- **EXERCISE DIRECTIONS**: Look through the material that follows and show every line with the string "effective".

- **EXERCISE INPUT**:
First-principles data

Compound & Symmetry & Case & Theory & Remark & Result & observed \\
\hline
InGaZnO$_4$ & R3m, No. 160 & +2% biaxial (0001) strain at constant perpendicular cell length & DFT-PBE & - & mean distance to the nearest neighbour 2.036 Å; shortest distance from In to its first shell of neighbours 2.247 Å; longest distance from In to its first shell of neighbours 2.253 Å & - \\
Zr$_2$SnSiO$_8$ & I$\bar{4}$m2, No. 119 & - & rigid-ion Morse (force field) & - & volume 12.2 Å³/atom & - \\
M-YTaO$_4$ & - & - & SevenNet-l3i5 (machine-learned potential) & - & volume 12.6 Å³/atom & YTaO4 (P2/c): volume = 12.21 Å³/atom (diffraction) \\
CrMnTe$_2$ & P$\bar{3}$m1, No. 164 & - & DFT-PBE & - & volume 22.6 Å³/atom & - \\
SnGeSiS$_6$ & Cc, No. 9 & - & HSE06@PBE & - & computed smallest direct gap 2.957 eV & - \\
Ba$_3$ScFeO$_6$ & R$\bar{3}$c, No. 167 & - & DFT (r2SCAN) & - & net moment 0.00 μB/atom & - \\
SnPt$_2$Te$_6$ & P$\bar{3}$m1, No. 164 & - & PBE+D3(BJ) & - & volume 26.0 Å³/atom & - \\
rutile SnO$_2$ & - & (001)-plane biaxial strain: +1% & DFT-PBEsol & - & volume 12.3 Å³/atom & unstrained SnO2 (P42/mnm): volume = 11.92 Å³/atom (diffraction) \\
AuCuCoSn & P3m1 & - & vdW-DF-C09 & - & density of states within about 0.2 eV of the Fermi level 0.658 states/eV per atom; mean Fermi velocity 3.355 10⁵ m/s & - \\
HgMg$_3$S$_4$ & Cm, No. 8 & - & SevenNet-0 (machine-learned potential) & - & lowest optical phonon at the zone centre (negative if imaginary) 47.46 cm⁻¹ & - \\
Hf$_3$NbS$_8$ & P$\bar{4}$m2, No. 115 & - & DFT-PBE & - & energy of formation -1.11 eV/atom & - \\
Cu$_2$IrGa & Fm$\bar{3}$m, No. 225 & under 15 GPa pressure & PET-OMAD-S (machine-learned potential) & - & volume 11.9 Å³/atom & - \\
In$_2$GaAlO$_6$ & P$\bar{6}$m2, No. 187 & - & DFT-PBE & - & lowest optical phonon at the zone centre (negative if imaginary) 85.35 cm⁻¹; mean electronic relative permittivity 4.286; long-wavelength refractive index (mean over directions) 2.070 & - \\
FeSe & - & sheet, +1.6% biaxial strain in its plane & PET-OMat-S (machine-learned potential) & - & lowest optical phonon at the zone centre (negative if imaginary) 125.0 cm⁻¹ & - \\
tetragonal BaTiO$_3$ & P4mm, No. 99 & - & DFT (LDA) & doubtful: it includes the strain energy of another functional's geometry & energy relative to the Pm structure 0.47 meV/atom & - \\
WSTe & R3m, No. 160 & under 2 GPa pressure & rSCAN & - & computed band gap 0.52 eV & - \\
Pd4Se & P-421c & - & DFT (r2SCAN) & - & energy of formation -0.17 eV/atom & - \\
BaSnN$_3$ & Pm$\bar{3}$m, No. 221 & - & DFT (r2SCAN) & - & density of states within about 0.2 eV of the Fermi level 1.125 states/eV per atom & - \\
Li$_3$Cd & Fm$\bar{3}$m, No. 225 & -0.75% [111] uniaxial strain & DFT (LDA) & - & energy relative to the unstrained cell 0.141 meV/atom; uniaxial stress, positive in tension -0.441 GPa & - \\
RuCo & R$\bar{3}$m, No. 166 & - & BLYP & not the ground state; doubtful: it includes the strain energy of another functional's geometry & energy of formation 0.28 eV/atom & - \\
Cu2PbGeS4 & I-4 & +1.2% biaxial strain in the (001) plane & PET-MAD-S 1.6 (machine-learned potential) & - & volume 21.9 Å³/atom & - \\
K2Fe5Sn3 & I4/mmm & - & DFT-PBE & - & volume 22.3 Å³/atom & - \\
Y$_2$InGaO$_6$ & P$\bar{6}$m2, No. 187 & constrained to the Sc$_2$InGaO$_6$ lattice & DFT-PBEsol & - & mean distance to the nearest neighbour 2.001 Å; mean distance from the Y site to its 6 nearest neighbours 2.204 Å & - \\
PbMgBr$_2$I$_2$ & Pmm2, No. 25 & - & PBE+D3(BJ) & - & energy of formation -1.13 eV/atom & - \\
SrSi$_6$N$_8$ & Imm2, No. 44 & - & DFT-PBE & - & hole mass (harmonic mean over directions) 1.532 m_e & - \\
Ag$_2$GaAlO$_4$ & P$\bar{6}$m2, No. 187 & - & DFT-PBE & - & energy of formation -1.60 eV/atom & - \\
WMoS$_4$ & Pmn2$_1$, No. 31 & - & PBE+D3(BJ) & - & density 6.409 g/cm³; mean distance to the nearest neighbour 2.409 Å; lattice constant a 3.185 Å; lattice constant b 5.686 Å; lattice constant c 11.68 Å; mean distance from the S site to its 3 nearest neighbours 2.431 Å & - \\
Cd$_2$Zn$_2$S$_3$Se & P3m1, No. 156 & - & GLLB-SC & - & mean electron mass 0.17 m_e & - \\
Co$_2$Si & Fm$\bar{3}$m, No. 225 & - & DFT-PBE & - & energy of formation -0.18 eV/atom & Co2Si (Co2Si type, orthorhombic, Pnma): formation enthalpy = -27.6 kcal/mol, or -0.399 eV/atom \\
Au$_3$TaS$_2$Te$_2$ & Cmm2, No. 35 & (010)-plane biaxial strain: -0.8% & DFT (r2SCAN) & - & volume 28.1 Å³/atom & - \\
MoFe$_3$Ge$_4$ & R3, No. 146 & - & RPBE & doubtful: it includes the strain energy of another functional's geometry & energy of formation 0.03 eV/atom & - \\
SnSi$_7$C$_8$ & Pm, No. 6 & (001)-plane biaxial strain: -1.5% & HSE06@PBE & - & computed band gap 2.25 eV & - \\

{"formula": "D022 Pd₃V", "case": "+1% biaxial strain in the (001) plane", "xc": "AM05+SOC", "DOS near E_F (about ±0.2 eV) [states/eV per atom]": 0.874, "max. atomic spin moment m_s [μB]": 0.454, "largest magnitude of the atomic orbital moment μ_L [μB]": 0.008}
{"formula": "O₄SiSn", "sg": "No. 65", "case": "+2% biaxial strain in the (010) plane", "xc": "WC", "E_strain [meV atom⁻¹]": 16.82, "average in-plane stress (tensile positive) [GPa]": 12.63}
{"formula": "Sr2Ir2GaGe", "sg": "P4mm", "xc": "optB88-vdW", "remark": "without LO-TO splitting", "ω_max(Γ) [cm-1]": 214}
{"formula": "BiI₆In₂Na", "sg": "No. 146", "xc": "r2SCAN", "E_form [eV/atom]": -0.83}
{"formula": "As₂KMg₂Na", "sg": "No. 99", "xc": "LDA", "elastic stiffness c33 [GPa]": 53.18, "elastic stiffness c44 [GPa]": 9.14, "Poisson's ratio ν_H in the Hill approximation": 0.294, "longitudinal wave velocity of the polycrystalline aggregate [km/s]": 4.363, "v_t (polycrystal) [km/s]": 2.358, "elastic-constant Debye temperature T_D [K]": 272.7}
{"formula": "Au₂Hf", "sg": "No. 139", "xc": "optB88-vdW", "volume [A^3/atom]": 18.6}
{"formula": "CdCu₂S₂Se₂Si", "sg": "No. 42", "case": "at 0.5 GPa", "xc": "HSE06", "maximum distance from Cd to its first-shell neighbors [angstrom]": 2.627, "ΔV/V_0 [%]": -0.731}
{"formula": "zinc-blende SiGe", "sg": "F-43m", "xc": "vdW-DF3-opt2", "volume [A^3/atom]": 21.5}
{"formula": "Au₄Pt₂Rh₃", "sg": "No. 42", "xc": "SCAN", "remark": "doubtful: it includes the strain energy of another functional's geometry", "E_form [eV/atom]": 0.15}
{"formula": "alpha-NbPd₃", "case": "-1.5% biaxial strain in the (110) plane", "measured": "unstrained NbPd3 (I4/mmm): volume 15.01 Å³/atom (diffraction)", "xc": "optB86b-vdW", "volume [A^3/atom]": 15.1}
{"formula": "Ag₃BiMg₂O₆", "sg": "No. 12", "xc": "MACE-MPA-0 (machine-learned potential)", "E_form [eV/atom]": -1.39}
{"formula": "La3CSb", "sg": "Pm-3m", "xc": "PBEsol", "bulk modulus B_0 [GPa]": 69}
{"formula": "MgHfN2", "sg": "R-3m", "case": "-1% uniaxial strain along [0001]", "xc": "r2SCAN", "a-axis length [angstrom]": 3.177, "c [angstrom]": 15.15, "mass density [g/cc]": 8.682, "average nearest-neighbor distance ⟨d_NN⟩ [angstrom]": 2.209, "shortest Hf nearest-neighbour distance [angstrom]": 2.191, "maximum distance from Hf to its first-shell neighbors [angstrom]": 2.191}
{"formula": "Ge4Si3C", "sg": "P3m1", "xc": "HSE12", "calculated band gap [eV]": 0.00}
{"formula": "Al₉CuMo₂", "sg": "No. 149", "xc": "MS-PBEl", "E_form [eV/atom]": -0.18}
{"formula": "BrF₃PdRbTl", "sg": "No. 6", "xc": "SevenNet-l3i5 (machine-learned potential)", "bulk modulus B_0 [GPa]": 13}
{"formula": "AlCo₃Ga₂", "sg": "No. 123", "xc": "PBEsol", "elastic stiffness c33 [GPa]": 275.0, "elastic stiffness c44 [GPa]": 132.6, "Poisson's ratio ν_H in the Hill approximation": 0.299, "longitudinal wave velocity of the polycrystalline aggregate [km/s]": 6.213, "v_t (polycrystal) [km/s]": 3.324, "elastic-constant Debye temperature T_D [K]": 491.4}
{"formula": "S₃Sb₄SeTe₂", "sg": "No. 160", "case": "+1.8% shear strain between [11-20] and [1-100]", "xc": "PET-MAD-S 1.6+D3(BJ) (machine-learned potential)", "E_strain [meV atom⁻¹]": 0.775, "stress in shear [GPa]": 0.496}
{"formula": "LiMg₂Zr", "sg": "No. 123", "xc": "PBEsol", "elastic-constant Debye temperature T_D [K]": 321.9}
{"formula": "MnNiTaTi", "sg": "No. 216", "case": "+1% biaxial strain in the (001) plane", "xc": "HSE06", "volume [A^3/atom]": 13.7}
{"formula": "CuHf₂Ru", "sg": "No. 225", "case": "+1.6% uniaxial strain along [110], other dimensions held", "xc": "r2SCAN", "DOS near E_F (about ±0.2 eV) [states/eV per atom]": 0.682, "avg. Fermi velocity v_F [10⁵ m/s]": 3.781, "E_strain [meV atom⁻¹]": 3.248, "longitudinal stress in uniaxial tension (+) or compression (−) [GPa]": 3.784}
{"formula": "Ru3GeSi2", "sg": "P4/mmm", "xc": "PBEsol", "DOS near E_F (about ±0.2 eV) [states/eV per atom]": 0.143, "G_H [GPa]": 104.9, "Young's modulus (Voigt–Reuss–Hill average) [GPa]": 277.7, "elastic stiffness c11 [GPa]": 500.2, "elastic stiffness c12 [GPa]": 142.3, "elastic stiffness c13 [GPa]": 149.1}
{"formula": "Sn6SiO8", "sg": "F-43m", "xc": "r²SCAN+rVV10", "remark": "doubtful", "hole effective mass m_h* harmonically averaged over directions [mₑ]": 1.468}
{"formula": "In3Al4Sb7", "sg": "R3m", "xc": "r2SCAN", "hole effective mass m_h* harmonically averaged over directions [mₑ]": 0.141}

DFT results

bare Mo(110), ordered monolayer of the thiol C6H6S (R-SH → RS* + ½ H2, R = phenyl), 3.58 molecules per nm², 1 per cell by BEEF-vdW on rev-vdW-DF2 geometries (remark: not checked against measurements) → reaction energy per molecule (from the uncoated surface and the gas, negative if favourable) -2.36 eV, work function of the uncoated surface 4.79 eV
{"compound": "Cs3KRb2Au3F3", "space_group": "Cm", "method": "PET-MAD-S 1.6 (machine-learned potential)", "polycrystalline shear modulus in the Voigt-Reuss-Hill approximation [GPa]": 7.81, "Hill-averaged Young's modulus [GPa]": 20.30, "Poisson's ratio (Hill)": 0.300, "longitudinal wave speed cL in a polycrystal [km/s]": 2.228, "polycrystalline transverse sound velocity [km/s]": 1.191, "elastic Debye temperature θD [K]": 125.3}
{"compound": "InGa2BSb3P", "space_group": "Cm", "method": "PET-OMAD-S (machine-learned potential)", "polycrystalline shear modulus in the Voigt-Reuss-Hill approximation [GPa]": 25.82, "Hill-averaged Young's modulus [GPa]": 67.18, "Poisson's ratio (Hill)": 0.301, "empirically predicted hardness HV [GPa]": 3.899, "longitudinal wave speed cL in a polycrystal [km/s]": 4.044, "polycrystalline transverse sound velocity [km/s]": 2.158}
{"compound": "CdHg3Se3Te", "space_group": "R3m", "method": "DFT-PBEsol", "polycrystalline shear modulus in the Voigt-Reuss-Hill approximation [GPa]": 14.07, "Hill-averaged Young's modulus [GPa]": 38.49, "C11 [GPa]": 71.29, "C12 [GPa]": 38.27, "C13 [GPa]": 34.84, "C33 [GPa]": 77.11}
{"compound": "In2Ga5As7", "space_group": "R3m", "method": "DFT-PBEsol", "polycrystalline shear modulus in the Voigt-Reuss-Hill approximation [GPa]": 35.99, "Hill-averaged Young's modulus [GPa]": 90.83, "C11 [GPa]": 116.0, "C12 [GPa]": 39.07, "C13 [GPa]": 33.09, "C33 [GPa]": 130.0}
{"compound": "InAsO4", "space_group": "Cmcm", "method": "PET-OMAD-S (machine-learned potential)", "polycrystalline shear modulus in the Voigt-Reuss-Hill approximation [GPa]": 40.70, "Hill-averaged Young's modulus [GPa]": 104.0, "Γ-point frequency of the computational cell's topmost phonon branch [1/cm]": 872.1, "Poisson's ratio (Hill)": 0.277, "longitudinal wave speed cL in a polycrystal [km/s]": 5.008, "polycrystalline transverse sound velocity [km/s]": 2.781}
{"compound": "ScNiCuZn", "space_group": "F-43m", "method": "PET-OMat-S (machine-learned potential)", "polycrystalline shear modulus in the Voigt-Reuss-Hill approximation [GPa]": 27.61, "Hill-averaged Young's modulus [GPa]": 76.51, "C11 [GPa]": 128.5, "C12 [GPa]": 103.1, "C44 [GPa]": 46.12, "Poisson's ratio (Hill)": 0.386}
{"compound": "ordered Cd0.5Hg0.5Se0.75Te0.25", "space_group": "P3m1", "method": "DFT-PBEsol", "polycrystalline shear modulus in the Voigt-Reuss-Hill approximation [GPa]": 13.70, "Hill-averaged Young's modulus [GPa]": 37.53, "C11 [GPa]": 67.10, "C12 [GPa]": 41.97, "C13 [GPa]": 33.92, "C33 [GPa]": 79.00}
{"compound": "Bi3O4Br", "space_group": "P4/mmm", "method": "DFT-PBEsol", "polycrystalline shear modulus in the Voigt-Reuss-Hill approximation [GPa]": 34.94, "Hill-averaged Young's modulus [GPa]": 89.40, "C11 [GPa]": 148.3, "C12 [GPa]": 83.59, "C13 [GPa]": 32.74}
{"compound": "Hg3GeO4", "space_group": "P1", "method": "SevenNet-l3i5+D3(BJ) (machine-learned potential)", "polycrystalline shear modulus in the Voigt-Reuss-Hill approximation [GPa]": 13.66, "Hill-averaged Young's modulus [GPa]": 36.55, "Poisson's ratio (Hill)": 0.338, "longitudinal wave speed cL in a polycrystal [km/s]": 2.538, "polycrystalline transverse sound velocity [km/s]": 1.257, "elastic Debye temperature θD [K]": 161.1}
{"compound": "Ti6Al2O", "space_group": "Fm-3m", "method": "MACE-MPA-0 (machine-learned potential)", "polycrystalline shear modulus in the Voigt-Reuss-Hill approximation [GPa]": 41.49, "Hill-averaged Young's modulus [GPa]": 113.9, "C11 [GPa]": 161.3, "C12 [GPa]": 141.7, "C44 [GPa]": 96.30, "Poisson's ratio (Hill)": 0.372}
{"compound": "NaCdPS4", "space_group": "I-4", "method": "MACE-MPA-0 (machine-learned potential)", "polycrystalline shear modulus in the Voigt-Reuss-Hill approximation [GPa]": 5.52, "Hill-averaged Young's modulus [GPa]": 15.36, "C11 [GPa]": 35.04, "C12 [GPa]": 17.43, "C13 [GPa]": 20.41, "C33 [GPa]": 28.98}
{"compound": "Ti2MoRu9", "space_group": "P-3m1", "method": "PET-MAD-S 1.6 (machine-learned potential)", "polycrystalline shear modulus in the Voigt-Reuss-Hill approximation [GPa]": 71.19, "Hill-averaged Young's modulus [GPa]": 194.0, "C11 [GPa]": 379.1, "C12 [GPa]": 182.8, "C13 [GPa]": 146.2, "C33 [GPa]": 411.2}
{"compound": "CsO4Br", "space_group": "F-43m", "method": "DFT-PBEsol", "polycrystalline shear modulus in the Voigt-Reuss-Hill approximation [GPa]": 6.12, "Hill-averaged Young's modulus [GPa]": 15.61, "C11 [GPa]": 22.06, "C12 [GPa]": 6.36, "C44 [GPa]": 5.18}
{"compound": "CsAcTe2", "space_group": "P6_3/mmc", "method": "PET-MAD-S 1.6 (machine-learned potential)", "polycrystalline shear modulus in the Voigt-Reuss-Hill approximation [GPa]": 14.96, "Hill-averaged Young's modulus [GPa]": 36.90, "C11 [GPa]": 43.32, "C12 [GPa]": 15.09, "C13 [GPa]": 11.90, "C33 [GPa]": 43.29}
{"compound": "KGaSn", "space_group": "P6_3/mmc", "method": "DFT-PBEsol", "remark": "doubtful: the smearing may have much effect on the result", "polycrystalline shear modulus in the Voigt-Reuss-Hill approximation [GPa]": 15.64, "Hill-averaged Young's modulus [GPa]": 38.01, "C11 [GPa]": 68.39}
{"compound": "ordered In0.5Ga0.5S0.5Te0.5", "space_group": "P-3m1", "method": "DFT (LDA)", "polycrystalline shear modulus in the Voigt-Reuss-Hill approximation [GPa]": 16.29, "Hill-averaged Young's modulus [GPa]": 41.52, "C11 [GPa]": 67.51, "C12 [GPa]": 25.40, "C13 [GPa]": 15.98, "C33 [GPa]": 39.48}
{"compound": "Gd2Si2O7", "space_group": "C2/m", "method": "DFT-r2SCAN", "polycrystalline shear modulus in the Voigt-Reuss-Hill approximation [GPa]": 54.92, "Hill-averaged Young's modulus [GPa]": 145.9, "maximum spin magnetic moment on a single atom [μB]": 6.921, "Poisson's ratio (Hill)": 0.328, "longitudinal wave speed cL in a polycrystal [km/s]": 6.296, "polycrystalline transverse sound velocity [km/s]": 3.184}
{"compound": "Mo5NbRh2", "space_group": "P-4m2", "method": "PET-OMAD-S (machine-learned potential)", "polycrystalline shear modulus in the Voigt-Reuss-Hill approximation [GPa]": 85.71, "Hill-averaged Young's modulus [GPa]": 230.5, "C11 [GPa]": 428.3, "C12 [GPa]": 162.8, "C13 [GPa]": 157.0, "C33 [GPa]": 417.7}
{"compound": "zinc-blende GaSb", "space_group": "F-43m", "method": "DFT-PBEsol", "polycrystalline shear modulus in the Voigt-Reuss-Hill approximation [GPa]": 31.00, "Hill-averaged Young's modulus [GPa]": 77.55, "C11 [GPa]": 81.22, "C12 [GPa]": 37.22, "C44 [GPa]": 39.01, "Poisson's ratio (Hill)": 0.251, "measured": "shear modulus = 35.4 GPa (zincblende, isotropic polycrystal average), Young's modulus = 76 GPa (sphalerite), C11 = 88.39 GPa (298 K, ultrasonic wave velocities), C12 = 40.33 GPa (single crystal, 293 K, ultrasonic), C44 = 43.2 GPa (ZnS type, single crystal, adiabatic), Poisson's ratio = 0.3 (sphalerite)"}
{"compound": "NiCuAl", "space_group": "Cmcm", "method": "PET-OMat-S (machine-learned potential)", "polycrystalline shear modulus in the Voigt-Reuss-Hill approximation [GPa]": 42.02, "Hill-averaged Young's modulus [GPa]": 115.3, "Poisson's ratio (Hill)": 0.372, "longitudinal wave speed cL in a polycrystal [km/s]": 5.471, "polycrystalline transverse sound velocity [km/s]": 2.468, "elastic Debye temperature θD [K]": 362.2}
{"compound": "BiSb3P4S4", "space_group": "P1", "method": "PET-MAD-S 1.6+D3(BJ) (machine-learned potential)", "polycrystalline shear modulus in the Voigt-Reuss-Hill approximation [GPa]": 11.74, "Hill-averaged Young's modulus [GPa]": 29.17, "Γ-point frequency of the computational cell's topmost phonon branch [1/cm]": 462.0, "formation energy referenced to the P1 phases of SbPS and BiPS [meV per atom]": -0.992, "Poisson's ratio (Hill)": 0.242}
{"compound": "half-Heusler NaZnSb", "space_group": "F-43m", "method": "DFT-PBEsol", "polycrystalline shear modulus in the Voigt-Reuss-Hill approximation [GPa]": 27.23, "Hill-averaged Young's modulus [GPa]": 67.69, "C11 [GPa]": 81.89, "C12 [GPa]": 24.84, "C44 [GPa]": 26.41, "Poisson's ratio (Hill)": 0.243}
{"compound": "Mg3Te2S", "space_group": "Cm", "method": "r2SCAN+D3(BJ)", "polycrystalline shear modulus in the Voigt-Reuss-Hill approximation [GPa]": 8.84, "Hill-averaged Young's modulus [GPa]": 23.45, "Γ-point frequency of the computational cell's topmost phonon branch [1/cm]": 342.8, "formation energy referenced to the R-3m phases of MgTe and MgS [meV per atom]": 34.22, "Poisson's ratio (Hill)": 0.326}
{"compound": "Y4Te3S4", "space_group": "C2/m", "method": "PET-MAD-S 1.6 (machine-learned potential)", "polycrystalline shear modulus in the Voigt-Reuss-Hill approximation [GPa]": 25.51, "Hill-averaged Young's modulus [GPa]": 65.96, "Poisson's ratio (Hill)": 0.293, "longitudinal wave speed cL in a polycrystal [km/s]": 4.309, "polycrystalline transverse sound velocity [km/s]": 2.332, "elastic Debye temperature θD [K]": 255.5}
Computed values

formula & symmetry & case & functional & remark & result \\
\hline
gaseous ZnEt2(PMe3) & - & name: diethyl(trimethylphosphine)zinc & ωB97M-V//ωB97X-D3(BJ) & not checked against measurements; the ion is at best metastable; a dipole-bound anion wouldn't show in this basis & EA_ad (anion is a loosely bound fragment complex) -0.59 eV \\
gaseous Zn(acac)2(NCMe) & - & NCMe: acetonitrile, acac: acetylacetonato & PBE0-D3(BJ) & - & shortest Zn-O distance, centre to ligand 1.932 Å; maximum Zn-O distance between the central atom and its ligands 1.950 Å; Zn-N bond length (central atom to ligand) 4.992 Å; IAO partial charge of the central Zn atom 1.53 e; Q$_{Bader}$ of the central Zn 1.38 e \\
InGaZnO$_{4}$ in the amorphous state & - & Ga atom (bonded to 4 O; 3.94 Å from the defect) at an O vacancy holding one H (charge +1; as H on metal; the missing O was bonded to 1 In and 3 Zn; nearest metals Zn at 1.8 Å, Zn at 2.0 Å, In at 2.2 Å, Zn at 2.6 Å and Ga at 3.3 Å) & DFT (r2SCAN) & not checked against measurements; a learned potential made the glass; without the cell's charged background, about 0.2 eV higher per unit of positive charge; with the core hole its sign may differ & initial-state contribution to the Ga 1s binding energy shift from the average over Ga atoms in the defect-free film -0.51 eV; initial-state ΔBE(Ga 1s) vs. the same atom without the defect 0.04 eV \\
F_O defect in a-In-Ga-Zn-O with a cation ratio of In:Ga:Zn = 4:2:3 & - & mean of the values at the individual sites & hybrid DFT (HSE06) & a learned potential made the glass; not checked against measurements & energy change on filling the oxygen vacancy from ½F$_{2}$ (charge 0 before and +1 after, Fermi level at the conduction band edge, negative if favourable) -4.50 eV \\
otherwise clean AlN(11-20) & - & reaction NH2* → NH* + H* (decomposition of an adsorbed fragment; the group's H moves to a surface N atom that is three or more bonds from its site, and its N atom bonds to a surface Al atom that is two bonds from its site) at two bonded surface atoms (Al-NH2 and N-H), simulation cell of area 1.07 nm² & r2SCAN+rVV10 & its k-points omit Γ, so the gap may be too wide & E$_{HOMO}$ − E$_{vac}$ of the slab before the reaction step -5.20 eV; lowest unoccupied orbital energy of the unreacted slab on the vacuum scale -2.28 eV \\
m-HfO$_{2}$ & - & Si$_\text{Hf}$-O$_\text{i}$ associate, charge -1, spin 1/2, about C1 symmetry, nucleus: Si with 4 O at 1.63 to 1.66 Å, part of the defect, 3.09 Å from the atom with the most spin & DD-PBE0 on HSE06 geometries & this charge is never the stable one; the isotropic part lacks core polarization & ²⁹Si isotropic hyperfine coupling constant 6.16 MHz; anisotropic HF interaction constant b for ²⁹Si (defined by A∥ = a + 2b) -2.34 MHz \\
an isolated pair of neutral Ne and Xe atoms & - & lowest electronic state found, classical scattering by the repulsive part of the potential, Xe striking Ne at rest, by laboratory energy & scalar-relativistic r2SCAN & this method missed its lab check on noble gases' repulsion below 80 eV & nuclear stopping cross-section S$_{n}$(E) at E = 751 eV 627 eV Å²; nuclear stopping cross-section S$_{n}$(E) at E = 2252 eV 1120 eV Å²; nuclear stopping cross-section S$_{n}$(E) at E = 7506 eV 1840 eV Å²; nuclear stopping cross-section S$_{n}$(E) at E = 22519 eV 2570 eV Å² \\
ScF$_{3}$(s) & Pm-3m & etch reaction ScF3(s) + 2 H(Me2amd)(g) → ScF(Me2amd)2(g) + 2 HF(g) (Me2amd = N,N'-dimethylacetamidinate) & r2SCAN+rVV10 & - & overall reaction energy, normalized per atom removed 4.18 eV \\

- **REPLY**:
{"formula": "Sn6SiO8", "sg": "F-43m", "xc": "r²SCAN+rVV10", "remark": "doubtful", "hole effective mass m_h* harmonically averaged over directions [mₑ]": 1.468}
{"formula": "In3Al4Sb7", "sg": "R3m", "xc": "r2SCAN", "hole effective mass m_h* harmonically averaged over directions [mₑ]": 0.141}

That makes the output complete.